By Elliott Gotkine
BBC correspondent in Buenos Aires
An Argentine court has found two police officials guilty of stealing babies from murdered detainees in the "dirty war" and handing them on for adoption.
Argentina's military leaders launched a "dirty war" on the left
Miguel Etchecolatz and Jorge Berges were sentenced to seven years in jail.
It is the first time an Argentine court has condemned senior officials under the military dictatorship for stealing babies, and it could set a precedent.
Human rights groups estimate up to 30,000 people were killed or "disappeared" in the 1976-1983 dictatorship.
Human rights groups cheered and chanted inside the courtroom as the sentences were read out of provincial police chief Etchecolatz and police physician Berges.
Both were found guilty of arranging the theft of a baby born to imprisoned Uruguayan parents who later murdered.
Etchecolatz maintains his innocence.
A serious crime
Of all the crimes committed under Argentina's last military junta, baby snatching was arguably the cruellest.
In the country's clandestine torture centres, like the navy mechanic school in Buenos Aires, women who gave birth while detained often had their new-born children taken away to be handed over to military officials to be raised as their own.

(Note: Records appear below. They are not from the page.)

DFT results

Q: What does r²SCAN+rVV10 give for the SnTe2S6 (20-1) surface in C2/m, monoclinic (terminated by 2 S over S)?
A: The surface energy is 0.1 J/m^2.

Task: estimate the r²SCAN with HSE06 band edges result for Mg on Zn's site in MgZn2S3 in Imm2 (in the growth that favours it most).
Answer: energy of defect formation with the Fermi level at the gap centre 0.08 eV

Task: estimate the r²SCAN result for a randomly substituted solid solution of Cu2Hg0.75Fe0.25GeS4 in I-42m, tetragonal.
Answer: mean Hg–S NN distance 2.56 angstrom and mean Fe–S NN distance 2.34 angstrom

Some 400 children are believed to have been stolen in this way, of which 77 have since been discovered and had their identities returned.
Perhaps recognising the seriousness of the crime, Argentine courts have argued that baby snatching was never included in any of the country's amnesty laws.
Several cases have been opened against former officials including junta leaders, Jorge Videla and Emilio Massera - both of whom are under arrest awaiting trial.